Was Ocean Ark an "innocent owner"? The judge was cautious. The current Customs Act does not clearly protect innocent owners the way an older version did. But Ocean Ark's lack of involvement still mattered when weighing SARS's discretion and constitutional fairness.
Was the bank guarantee good enough? Yes. This finding effectively decided the case. The judge worked through SARS's three objections and found that the revised Lombard Insurance guarantee, covering both the vessel's value and the full tax exposure, gives SARS the same protection as physically holding the ship.
Was the matter truly urgent? Yes. The delay was spent trying to settle with SARS, and once SARS refused in September 2025, the applicants moved within about six weeks. The judge also noted that detaining a commercial ship is inherently urgent because losses build up daily.
Other findings
The judge also rejected SARS's argument that the vessel had already been forfeited automatically, because review proceedings have been launched. She also confirmed that the stricter "clearest of cases" test for interdicts against government did not apply, because these were ordinary administrative decisions, not big policy calls.
SARS was ordered to pay the applicants' costs at Scale C, the higher end of the scale, because the case raised novel legal questions, involved very large sums, and required two senior counsel on each side over two hearings.
An important caveat
This is only an interim ruling. It releases the vessel for now and protects SARS with a guarantee, but it does not finally decide whether the vessel was imported, whether VAT is owed, or whether SARS acted lawfully. Those questions go to the Gauteng High Court.
What This Means for Accountants
This judgment highlights several practical risks for accountants and tax practitioners advising clients involved in shipping, logistics, energy, and cross-border transactions.
Customs exposure can be significant
Foreign assets brought into South Africa for local use may trigger customs and VAT consequences even where complex ownership or charter structures exist.

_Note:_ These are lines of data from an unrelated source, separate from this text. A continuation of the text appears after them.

PtFe₂Mn (Pmm2) by DFT-PBE -> lattice parameter a 3.100 Å, b 4.158 Å, length of lattice vector c 8.336 Å, calculated density 11.18 g cm⁻³, average nearest-neighbour interatomic distance 2.565 Å, shortest bond length from Fe to its first coordination sphere 2.516 Å
antiperovskite Ca3BiN (Pm-3m) by SevenNet-l3i5 (machine-learned potential) -> volume 23.8 Å³ per atom; vs experiment: volume = 23.36 Å³/atom (diffraction)
Ni₇PdGe₇Si (Pm) by DFT-PBE -> shortest bond length from Ni to its first coordination sphere 2.290 Å, maximum distance from Ni to its first-shell neighbors 2.922 Å
VSiC2 (Pm) by PET-OMat-S (machine-learned potential) -> volume 11.1 Å³ per atom
In2Mn2O7 (Fd-3m) by DFT-r2SCAN -> net spin moment 0.55 μ_B/atom
HfMo2Si2 (I4/mmm), on the lattice of HfNi2Si2 by DFT-PBE -> ρλ along the c-axis 9.527 10⁻¹⁶ Ω m²
Hf₂LaNaO₆ (Amm2), 4 GPa by DFT-PBE (remark: doubtful) -> CBM effective mass 1.11 mₑ
NbTi3Si4 (Pmmm) by DFT-PBEsol -> DOS near EF (about ±0.2 eV) 0.581 states/eV per atom, G_VRH 44.93 GPa, Young's modulus (Voigt–Reuss–Hill average) 122.5 GPa
Ni₂Co₃Si₁₀ (R3̄m), -3% (112̄0) biaxial strain by DFT-PBEsol -> calculated Eg 0.00 eV
zirconium(IV) oxide (P4₂/nmc) by DFT-r2SCAN -> calculated minimum direct energy gap 4.676 eV; vs experiment: ZrO2 (tetragonal, P42/nmc): smallest direct gap = 5.87 eV (film, nanostructure, 5 nm layers in Al2O3 nanolaminate, Al2O3 absorption subtracted, optical transmission and reflection)
WN (Fm-3m) by PET-OMat-S (machine-learned potential) -> formation energy 0.21 eV atom⁻¹; vs experiment: WN (δ, WC-type, P-6m2): formation enthalpy = -24.5 kJ/mol, or -0.127 eV/atom (298 K)
Nb2O5 (Pbam), +0.5% uniaxial strain along [010] by revTPSS (remark: doubtful) -> mh* (harmonic average over directions) 3.948 mₑ
Co₂Fe (C2/m), -1.5% (001) biaxial strain by MEAM (force field) -> volume 11.2 Å³ per atom
GaP (P63mc), on the lattice of InP by GFN1-xTB (tight binding) -> G_VRH 28.24 GPa, Young's modulus (Voigt–Reuss–Hill average) 64.12 GPa, elastic stiffness coefficient c11 70.86 GPa, elastic stiffness coefficient c12 12.29 GPa, elastic stiffness coefficient c13 7.15 GPa, elastic stiffness coefficient c33 69.16 GPa; vs experiment: unstrained GaP (F-43m): Young's modulus = 139 GPa (polycrystal, 298 K); unstrained GaP (zincblende, F-43m): shear modulus = 58 GPa (isotropic polycrystal average)
Ni₂PdCoGe₄ (Pm), +0.75% [100] uniaxial strain by DFT-PBEsol -> maximum distance from Pd to its first-shell neighbors 2.880 Å, average transverse strain -0.310 %
W₂CoMnO₈ (P2), -0.75% [001] uniaxial strain by CHGNet 0.3.0 (machine-learned potential) -> volume 11.8 Å³ per atom
CuPt-ordered InGaAs2 (R3m), +0.8% biaxial strain in the (0001) plane by DFT-PBE -> relative change in the (0001) interplanar spacing -0.391 %
Ir₂MgSi (Fm3̄m) by DFT-r2SCAN -> volume 13.4 Å³ per atom
Al₂GaAs₃ (I4̄m2), -1% (001) biaxial strain by DFT-PBE (remark: doubtful) -> static εr 13.0
MnFe3 (P4/mmm) by WC -> net spin moment 1.76 μ_B/atom
ZnCdMg₂O₄ (P3m1), +2% (112̄0) biaxial strain by DFT-PBEsol -> volume 13.1 Å³ per atom
CaFeF4 (I4/mcm) by AM05+U -> calculated Eg 2.98 eV
SnSi₄C₅ (R3m), -1.5% [112̄0] uniaxial strain by GFN1-xTB (tight binding) -> mh* (harmonic average over directions) 1.138 mₑ, ΔE vs. the undeformed cell 2.914 meV per atom, σ_uniaxial (tensile > 0) -5.360 GPa
Al₂LuLaO₆ (P4/mmm) by DFT (LDA) -> calculated Eg 3.10 eV
TiNi2Al (Fm-3m) by PET-OMat-S (machine-learned potential) -> bulk elastic modulus 164 GPa
AlB3N4 (Amm2), at 1 GPa by GFN1-xTB (tight binding) (remark: doubtful: it relaxed to a cell whose proportions differ from the given one's by over 8%) -> mh* (harmonic average over directions) 1.420 mₑ
AlGa₂ScO₆ (R3), sheared by +2.4% between the [112̄0] and [11̄00] axes by DFT-PBE -> CBM effective mass 0.36 mₑ
VCo2Si6 (P-3m1) by DFT-r2SCAN -> DOS near EF (about ±0.2 eV) 0.337 states/eV per atom
MoWO₆ (P4/n), +1% [100] uniaxial strain by PET-OMat-S (machine-learned potential) -> volume 14.2 Å³ per atom
Ga₃ScMg₂O₈ (R3̄m) by SevenNet-l3i5 (machine-learned potential) -> G_VRH 66.39 GPa, Young's modulus (Voigt–Reuss–Hill average) 173.8 GPa, elastic stiffness coefficient c11 258.2 GPa, elastic stiffness coefficient c12 110.8 GPa, elastic stiffness coefficient c13 88.68 GPa, elastic stiffness coefficient c33 274.9 GPa
Nb₂Ta₂AsP₃ (C2), +2% uniaxial deformation along [100], cell otherwise fixed by DFT-PBE (remark: doubtful) -> DOS near EF (about ±0.2 eV) 0.109 states/eV per atom
Pd (Fm-3m), at 1.5 GPa by DFT-PBEsol -> volume 14.5 Å³ per atom; vs experiment: Pd (Fm-3m) at ambient pressure: volume = 14.71 Å³/atom (diffraction)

Compliance failures can escalate quickly
Failure to make proper customs entry may result in detention, seizure, forfeiture proceedings, VAT liabilities, penalties, and interest.
The definition of “importer” is broad
Multiple parties in a transaction chain may potentially face customs exposure, including owners, parties carrying risk, and those beneficially interested in the goods.
Proportionality matters
The court took seriously the concern that forfeiting a R400 million asset to secure a much smaller tax claim could amount to arbitrary deprivation of property.
Bank guarantees may provide practical relief
The judgment confirms that an adequate financial guarantee can, in appropriate circumstances, replace the physical detention of valuable commercial assets.
For accountants advising on shipping, energy, import financing, and cross-border asset structures, this judgement is a useful reminder that customs and excise law can intersect with VAT, tax planning, and commercial finance in ways that produce very large exposures very quickly. Bringing in customs specialists early, and engaging proactively with SARS where there is uncertainty, is far cheaper than reacting once a vessel, or any other valuable asset, has been detained.